Boundary critical behaviour of two-dimensional random Potts models

TL;DR

This study investigates the boundary critical behavior of two-dimensional random Potts models with varying q, analyzing phase transitions, critical exponents, and multifractal properties using Monte Carlo simulations and conformal field theory.

Contribution

It provides the first detailed analysis of boundary critical exponents and multifractal behavior in random Potts models for 3≤q≤8, combining numerical and theoretical approaches.

Findings

Critical exponents increase monotonously with q.

Surface and bulk magnetizations follow expected scaling laws.

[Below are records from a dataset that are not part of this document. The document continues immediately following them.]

According to BSE on r²SCAN, formonitrile in Imm2 has a linear dichroism in N K-edge XAS of 15.862 Mb and a BSE depth of the lowest-energy N K-edge XAS peak below the CBM of 6.2 eV.

At the BSE on r²SCAN level, F6 N1 O2 P1 in C2/m shows a linear dichroism in N K-edge XAS of 22.997 Mb and a BSE depth of the lowest-energy N K-edge XAS peak below the CBM of 9.6 eV.

At the BSE on r²SCAN level, F6 H3 N1 in P1 shows a linear dichroism in N K-edge XAS of 19.109 Mb and a BSE depth of the lowest-energy N K-edge XAS peak below the CBM of 9.3 eV.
Simulation summary

The (100) surface of Au3CuSn4 in C2/m (5.4 Å film) was studied in PBEsol+D3(BJ), where its work function equals 4.16 eV.

Within GFN1-xTB (tight binding), trigonal Ga3Al3As5Sb in P3m1 is found to have a shear modulus (Hill average) of 23.98 GPa, a Young's modulus (Hill average) of 63.63 GPa, an elastic constant C11 of 94.04 GPa, an elastic constant C12 of 51.60 GPa, an elastic constant C13 of 33.73 GPa and an elastic constant C33 of 126.1 GPa.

Calculated properties

BaNpO2(PO4)·H2O [P2_1/c, no. 14] was studied in r2SCAN+U, where its nearest neighbours (H–O) equals 0.97 Å, its nearest neighbours (P–O) equals 1.52 Å, its nearest neighbours (Np–O) equals 1.86 Å and its nearest neighbours (Ba–O) equals 2.74 Å.
C6H14O [C2/m, no. 12] was studied in r2SCAN+rVV10, where its electron mass (along b) equals 0.87 m_e, its electron mass (at 29° from [101]) equals 1.2 m_e and its electron mass (at 17° from [10−1]) equals 1.3 m_e.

Q: What does r²SCAN give for neutral v(V) in HfTiV8Si6 [C2, monoclinic] (calculated in a cell of 32 atoms)?
A: The density of states within about 0.4 eV of the Fermi level is 0.731 states/eV per atom.

Q: What does TM give for neutral V(Hf) (next to 12 Co, 1 Fe and 3 Hf) in Hf3FeCo8 [R3m, rhombohedral] (calculated in a cell of 36 atoms)?
A: The density of states within about 0.4 eV of the Fermi level is 1.057 states/eV per atom, the spin polarisation near the Fermi level is -47.72 %, the net spin moment of the cell is 35.09 μB and the largest spin moment on one atom is 2.925 μB.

Calculated properties

formula  space group  theory  400–700 nm absorption cross section per volume of a sphere in water in the small-particle limit [μm²/μm³]  700–1350 nm absorption cross section per volume of a sphere in water in the small-particle limit [μm²/μm³]
HfZrPd4Ga2  P-6m2  r2SCAN meta-GGA  11  9.4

DFT results

compound & space group & method & remark & hole mass (harmonic mean over directions) [m_e] \\
\hline
C₅Si₄Zr & Imm2, orthorhombic & GFN1-xTB (tight binding) & doubtful & 3.956 \\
According to RPBE//rev-vdW-DF2, the decomposition of C2H4* to CH2CH* + H* over Al/Sc-terminated Al3Sc(111) in the presence of preadsorbed atomic nitrogen (13.8 atoms/nm²) (slab area 1.16 × 10⁻¹⁴ cm² per cell) (remark: not checked against measurements; the surface itself rearranges; the layer rearranges into a lower form than its reference; the layer rearranges into a higher form than its reference, and a lower one may exist; the layer has a lower arrangement that the search missed; the layer is metastable) has a reaction energy (each species adsorbed separately) of -0.26 eV.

Computed values

gaseous 4-ClC6H4NH2, name: 4-chloroaniline
functional: binary-encounter-Bethe (BEB) theory on Hartree-Fock orbitals with an ωB97M-V threshold
remark: not checked against measurements
total electron-impact ionization cross section Q_ion(50 eV): 16.4 Å²
total electron-impact ionization cross section Q_ion(70 eV): 17.4 Å²
total electron-impact ionization cross section Q_ion(100 eV): 17.0 Å²
total electron-impact ionization cross section Q_ion(200 eV): 13.5 Å²
total electron-impact ionization cross section Q_ion(500 eV): 7.92 Å²
total electron-impact ionization cross section Q_ion(1000 eV): 4.80 Å²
According to LAK on r2SCAN geometries, a Zn atom (bonded to 4 O at 1.87 to 2.31 Å) in amorphous InGaZnO4 with a low mass density of 5.53 g cm⁻³ (defect-free, melt-quenched sample 2) (remark: such values missed their lab check; a learned potential made the glass) has a C_Q(⁶⁷Zn) of 42.8 MHz.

First-principles data

- FePt [Pm-3m]: WC (remark: not the ground state) largest spin moment on one atom 2.929 μB [experimental value: FePt (P4/mmm): ordered moment 2.8 μB (for Fe)]
- Ga2SeTe [P3m1], uniaxial ε_[11-20] = +1.6%, ε⊥ = 0: PBE+D3(BJ) (remark: doubtful: the gap is so narrow that the bands may be crossed or inverted) computed smallest direct gap 0.160 eV [experimental value: GaTe0.5Se0.5 (alloy, monoclinic, C2/m): band gap 1.8 eV (nanostructure, photoluminescence)]
- AlBi2FeO6 [P4/mmm], under 4.5 GPa: optB88-vdW computed band gap 0.00 eV
- MoS2Se2W [Pm], under biaxial strain of -3% in the (001) plane: PBE+D3(BJ) lattice constant a 5.408 Å, lattice constant b 3.122 Å, lattice constant c 6.513 Å, density 7.885 g/cm³, mean distance to the nearest neighbour 2.428 Å, shortest distance from W to its first shell of neighbours 2.384 Å
- ClCsINa [P4/mmm]: HSE computed smallest direct gap 4.467 eV
- InTe [P63/mmc], +0.8% uniaxial strain along [11-20]: PBE+D3(BJ) volume 35.6 Å³/atom [experimental value: unstrained InTe (Fm-3m): volume 29.22 Å³/atom (diffraction)]
- GePtZr [F-43m]: PET-MAD-S 1.6+D3(BJ) (machine-learned potential) (remark: without LO-TO splitting) highest zone-center phonon 210 cm-1
- paraelectric LiNbO3 [R-3c], at 6 GPa: HSE06@PBE computed band gap 4.62 eV [experimental value: LiNbO3 (R3c) at ambient pressure: band gap 4.19 eV (ultraviolet reflectivity)]
- Ca3F3P [Pm-3m]: PET-MAD-S 1.6 (machine-learned potential) volume 21.0 Å³/atom
- Cd2InO6V [C2/m], uniaxially strained by +2% along [001]: GGA-PBE computed band gap 1.22 eV
- Pt2Re2Se7Te [Pm]: PBE+D3(BJ) mean distance from the Pt site to its 6 nearest neighbours 2.553 Å
- MgCdS2 [P3m1], -2% uniaxial strain along [11-20]: DFT-LDA computed band gap 1.68 eV
- N3Sc2Y [C2/m], under biaxial strain of +0.5% in the (100) plane: GGA-PBE (remark: doubtful: the gap is so narrow that the bands may be crossed or inverted) computed band gap 0.05 eV
- alpha-quartz SiO2 [P3221]: rigid-ion Morse (force field) (remark: doubtful: the cell is unstable against strain in DFT) shear modulus (Hill average) 40.72 GPa, Young's modulus (Hill average) 90.03 GPa, elastic constant C11 86.55 GPa, elastic constant C12 8.82 GPa, elastic constant C13 11.80 GPa, elastic constant C33 106.4 GPa [experimental value: shear modulus 45 GPa (quartz, isotropic polycrystalline average), Young's modulus 76 GPa (quartz, single crystal, whisker, tensile along whisker axis), C11 87 GPa (α quartz, single crystal), C12 6.99 GPa (quartz, single crystal, constant electric field), C13 11.93 GPa (α-quartz), C33 107.2 GPa (quartz, single crystal, 293 K)]
- Mn2SSe [P-6m2], uniaxially strained by -2% along [1-100]: GGA-PBEsol mean Fermi velocity 2.943 10⁵ m/s, largest spin moment on one atom 3.543 μB, energy relative to the unstrained cell 1.647 meV/atom, uniaxial stress, positive in tension -1.494 GPa
- CSi [Cm]: GW (G₀W₀@PBE) computed band gap 2.93 eV [experimental value: CSi (phase not stated): band gap 3.26 eV]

First-principles data

- HfZrTi2O8 in Imm2, -0.8% biaxial strain in the (001) plane: MACE-MPA-0 (machine-learned potential) volume per atom 11.7 Å3/atom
Calculated properties

Experimentally, unstrained S (Fddd) has a volume of 25.76 Å³/atom (298 K, diffraction). PET-OMAD-S+D3(BJ) (machine-learned potential) predicts that S (space group P3221) (+1.5% biaxial strain in the (0001) plane) has a mean atomic volume of 21.4 A^3/atom.
DFT (PBEsol) gives Au2MgInSn (space group P-6m2) a mean atomic volume of 22.0 A^3/atom.
DFT-LDA gives orthorhombic Tl2Ga2SeTe3 (space group Fmm2) (uniaxially strained by +0.75% along [100]) a mean atomic volume of 28.1 A^3/atom.
PET-OMAD-S (machine-learned potential) predicts that HfZrNbN3 (space group P3m1) has a mean atomic volume of 11.2 A^3/atom.
CHGNet 0.3.0 (machine-learned potential) gives InAlSb2 (space group R3m) (-3% uniaxial strain along [0001]) a mean atomic volume of 33.1 A^3/atom.
MACE-MPA-0 (machine-learned potential) gives CuPt-ordered Ga2AsSb (space group R3m) a mean atomic volume of 26.8 A^3/atom.
DFT (r2SCAN) predicts that rhombohedral Al4NPSb2 (space group R3m) has a mean atomic volume of 22.0 A^3/atom.
DFT (PBEsol) gives tetragonal CoRu (space group P4/mmm) a mean atomic volume of 11.7 A^3/atom.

Computed values

GePb3ScTa in No. 5 / PET-OMAD-S (machine-learned potential) (remark: doubtful: the cell and its end members may not have kept one structure) / mixing enthalpy with respect to F222 ScTaGe4 and F222 ScTaPb4 78.59 meV/atom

Calculated properties

glassy InGaZnO4, O atom (bonded to 1 In and 2 Ga; to 1 In, 2 Ga and 1 Zn without the defect; 2.48 Å from the defect) at an O vacancy (charge +2; the missing O was bonded to 2 In, 1 Ga and 1 Zn; nearest metals Zn at 2.5 Å, In at 2.5 Å, Ga at 2.7 Å, In at 2.8 Å and Zn at 3.1 Å) by HSE06 on r²SCAN geometries (remark: such values missed their lab check; a learned potential made the glass) => ¹⁷O QCC (C_Q) 6.40 MHz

Simulation summary

When a native K interstitial in potassium lanthanum sulfide (No. 166) is calculated with r²SCAN+rVV10 with HSE06 band edges, the (1+/0) level relative to the valence band maximum is 3.42 eV and the (1+/0) level's depth below the conduction band minimum is 0.07 eV.
We ran DD-RSH-CAM on O-site S in Ge1 O6 Se2 (No. 14) (4e (0.29, 0.71, 0.59)) and found that its (4+/0) level relative to the valence band maximum is 2.35 eV and its (4+/0) level's depth below the conduction band minimum is 5.46 eV.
- zinc tungsten oxide (Zn2WO5) [Pc]: r²SCAN energy of formation -1.95 eV per atom
- Mn-Ir compound Mn3Ir [P6_3/mmc]: r²SCAN volume 14.1 Å³ per atom
- Mn-Hf-Al compound Mn2HfAl [Fm-3m], (100)-oriented surface: r²SCAN surface energy 1.71 J/m²
- gold aluminum silicide (Au6AlSi) [C2]: r²SCAN density 14.63 g/cm³, energy above competing phases 59 meV/atom, cohesive energy 3.68 eV/atom, states at Fermi level 0.23 per eV per atom
- NaCaVO4 [Cmcm]: HSE calculated band gap 5.32 eV
- AgSbSe [Pnma], (100) surface: r2SCAN+rVV10 ionization potential 4.72 eV
- chalcopyrite lithium gallium telluride [I-42d]: r2SCANh net moment 0.00 μB per atom
- MgScAlSe4 [Imma]: r²SCAN energy of formation -1.46 eV per atom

Multifractal analysis reveals complex boundary behavior.

Abstract

We consider random q-state Potts models for $3\le q \le 8$ on the square lattice where the ferromagnetic couplings take two values $J_1>J_2$ with equal probabilities. For any q the model exhibits a continuous phase transition both in the bulk and at the boundary. Using Monte Carlo techniques the surface and the bulk magnetizations are studied close to the critical temperature and the critical exponents $\beta_1$ and $\beta$ are determined. In the strip-like geometry the critical magnetization profile is investigated with free-fixed spin boundary condition and the characteristic scaling dimension, $\beta_1/\nu$, is calculated from conformal field theory. The critical exponents and scaling dimensions are found monotonously increasing with q. Anomalous dimensions of the relevant scaling fields are estimated and the multifractal behaviour at criticality is also analyzed.